The mayor of Houston has vowed to shield undocumented immigrants from deportation and is urging them to seek emergency assistance if they need it during storm-relief efforts.

“I don’t care who you are, I don’t care what your status is,” Mayor Sylvester Turner told reporters Monday. “I do not want you to risk losing your life or [that of] a family member because you’re concerned about SB4 or anything else.”


The timing of Turner’s overture to undocumented residents, many of whom may have been displaced by the historic rainfall and flooding brought by Harvey, is important.
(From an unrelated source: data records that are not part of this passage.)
Calculated properties

## HgWO₄ (mercury tungstate) (C2/c), F-for-O substitution (4-fold site), 1/16 substitution
r2SCAN+rVV10 results
theoretical largest Eg near the Fermi energy: 2.266 eV
theoretical occupied-unoccupied gap: 0.000 eV

## BiSeI (Pnma), (010) surface, 4.2 Å film
LDA results
remark: doubtful: it includes the strain energy of another functional's geometry
surface formation energy: 0.32 J/m2

## Pb₃O₄ (red lead) (Pbam), Ta-for-Pb substitution (site 1 of 2), 1/12 substitution
r2SCAN results
theoretical largest Eg near the Fermi energy: 0.244 eV
theoretical occupied-unoccupied gap: 0.000 eV
experiment: undoped Pb3O4 (red lead, P42/mbc): band gap = 2.25 eV

## La₃ScSn₁₂ (P4/mmm), neutral vacancy on the Sn sublattice (site 5 of 5), 32-atom host supercell, chemical potentials taken from the elemental phases
AM05 results
remark: doubtful: it includes the strain energy of another functional's geometry
energy of formation: 0.82 eV

## Cs₂TlMnCl₆, (110)-cut slab, thickness t ≈ 8 Å (ordered-cell indices), Br substitution at the outermost Cl sites
HSEsol results
remark: doubtful: this k-mesh is coarse for a metal
work function Φ: 5.93 eV

## Ca₃La₂ (R3̄m), neutral vacancy on the La sublattice, 35-atom supercell
r2SCAN results
DOS within ~0.4 eV of EF: 1.302 states/eV per atom

## CaAg₂SiSe₄ (I222), (100)-oriented surface, t_film = 10.6 Å
HISS results
remark: doubtful: the cells may differ in a second way, such as a distortion that only some of them made, so their differences needn't come from the stated change
theoretical minimum vertical band gap: 1.851 eV

## MnPt₆Ni₅ (P2/m), (001)-oriented surface, t_film = 19.4 Å
HSE06 results
theoretical bandgap: 0.00 eV

## ZrNiSi (P4/nmm), Pt-for-Ni substitution, 1/8 substitution
PBEsol results
DOS within ~0.4 eV of EF: 0.590 states/eV per atom

## TaPd₂ (I4/mmm), (001)-oriented surface, t_film = 8.4 Å
PBEsol results
surface formation energy: 2.35 J/m2

## Ti₅Ge₃ (P6₃/mcm), Ir-for-Ge substitution, 1/12 substitution
r2SCAN+SOC results
DOS within ~0.4 eV of EF: 0.742 states/eV per atom

## La₂MnRh₃Sb₄ (P4̄m2)
PBEsol results
lattice parameter a: 4.508 Å
unit-cell parameter c: 10.54 Å

## V₆MnCo (P4/mmm), neutral H interstitial defect, 32-atom host supercell, chemical potentials taken from the elemental phases
r2SCAN results
energy of formation: 0.11 eV

## Ca₂Pd₆Sn (P3̄m1), (0001)-oriented surface, t_film = 6.0 Å
TM results
DOS within ~0.2 eV of EF: 0.287 states/eV per atom

## MoIr₂Co (Ama2)
PBEsol+DMFT results
theoretical bandgap: 0.00 eV

## SrHfO3 (R-3), neutral Sr vacancy, 30-atom cell
r2SCAN results
average outward relaxation of the first-neighbor shell around the defect: 0.189 Å
maximum change in position of a host atom: 0.292 Å

## IrTe5 (C2/m), (010) surface, 8.1 Å film
MS1 results
DOS within ~0.2 eV of EF: 0.615 states/eV per atom

## CsCl-type PdIn, Sb-for-In substitution, 1/16 substitution
HSE06 results
DOS within ~0.4 eV of EF: 0.268 states/eV per atom

## In₂Te (P3̄m1)
r2SCAN results
lattice parameter a: 4.451 Å
unit-cell parameter c: 5.475 Å
ρ_calc: 6.316 g/cm³
⟨dNN⟩: 3.133 Å
shortest interatomic distance: 3.133 Å
experiment: In2Te (phase not stated): density = 6.47 g/cm³

## AgI (silver iodide) (P6₃mc), neutral vacancy on the I sublattice (site 2 of 2), I-rich limit, 32-atom supercell
r2SCAN+D3(BJ)-ATM results
remark: doubtful: it includes the strain energy of another functional's geometry
energy of formation: 3.02 eV

## ScHfIrCu (F4̄3m), (110)-oriented surface, t_film = 6.8 Å
vdW-DF-cx results
work function Φ: 3.40 eV

## FePtNi (C2), (001) surface, 10.6 Å film
HSE06 results
remark: doubtful: the run may have ended in a false, metastable or unconverged electronic or spin state
net spin moment: 1.54 μB per atom

## MoAl (P4/nmm), (100)-oriented surface, t_film = 9.6 Å
r2SCAN+SOC results
work function Φ: 4.03 eV

## Fe₃Sn (P6₃/mmc), Mn-for-Sn substitution, 1/6 substitution
PBEsol results
DOS within ~0.4 eV of EF: 0.907 states/eV per atom
spin polarisation near the Fermi level: -23.53 %
total magnetic moment per cell: 42.73 μ_B
largest on-site spin moment: 3.279 μ_B

## Bi₂Sb₄Se₃Te₆ (P3m1)
r2SCANh results
theoretical largest Eg near the Fermi energy: 0.537 eV
theoretical occupied-unoccupied gap: 0.537 eV

## MgB₂C₂ (Pnnm), (001)-oriented surface, t_film = 8.3 Å
PET-MAD-S 1.6 (machine-learned potential) results
surface formation energy: 2.71 J/m2

## Sc₅Ru₄Au (P4/mmm), (101)-oriented surface, t_film = 9.4 Å
r2SCAN+SOC results
DOS within ~0.2 eV of EF: 0.703 states/eV per atom

## Ti2Co (Fd-3m)
r2SCAN+SOC results
DOS within ~0.4 eV of EF: 1.115 states/eV per atom

## Cu₃NiTe₄ (P4̄3m)
HSE06 results
DOS within ~0.4 eV of EF: 0.526 states/eV per atom

## Ta₂PdS₆ (C2/m), Te-for-S substitution (site 2 of 3), 1/18 substitution
rVV10 results
DOS within ~0.4 eV of EF: 0.148 states/eV per atom

## Ti₄AuC₂As (P6̄m2)
r2SCAN+SOC results
theoretical bandgap: 0.00 eV

## Gd2S3-type scandium oxide, (100)-oriented surface, t_film = 11.2 Å
r2SCAN results
electron affinity χ: 3.80 eV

The state’s controversial “Show me your papers” law, or SB4, is slated to go into effect Friday, giving cops the authority to question anyone they detain about their immigration status.

The law also outlaws so-called sanctuary cities where local authorities do not cooperate fully with federal immigration enforcement efforts.

“If you are in a stressful situation, I don’t care who you are, I don’t care what your religion is, I don’t care what your language is. You come and take advantage of every service we have,” Sylvester added.

FEMA said Monday that an estimated 30,000 people may be in need of shelter due to the unrelenting rains pummeling the Houston area. As of Tuesday morning, at least 10 people had died.

The Houston area has the third-biggest undocumented population in the U.S., according to Pew Research analysis from 2014. Pew estimated based on Census data that there are 575,000 undocumented immigrants living in the Houston area, representing about 8.7 percent of the population.

Turner, a Democrat, promised to personally provide legal representation to anyone who finds themselves in the hands of immigration authorities. He also doubled down on his opposition to SB4, urging state lawmakers to put the law “on the shelf” while rescue and hurricane relief efforts are underway.

There’s still a chance the law won’t go into effect at all. A handful of cities, including Texas, and civil rights groups have filed suit against the state on constitutional grounds, saying that SB4 would have a chilling effect on the immigrant community and is overly broad.

U.S. District Judge Orlando Garcia is expected to decide before the end of the week whether to grant the plaintiffs an injunction.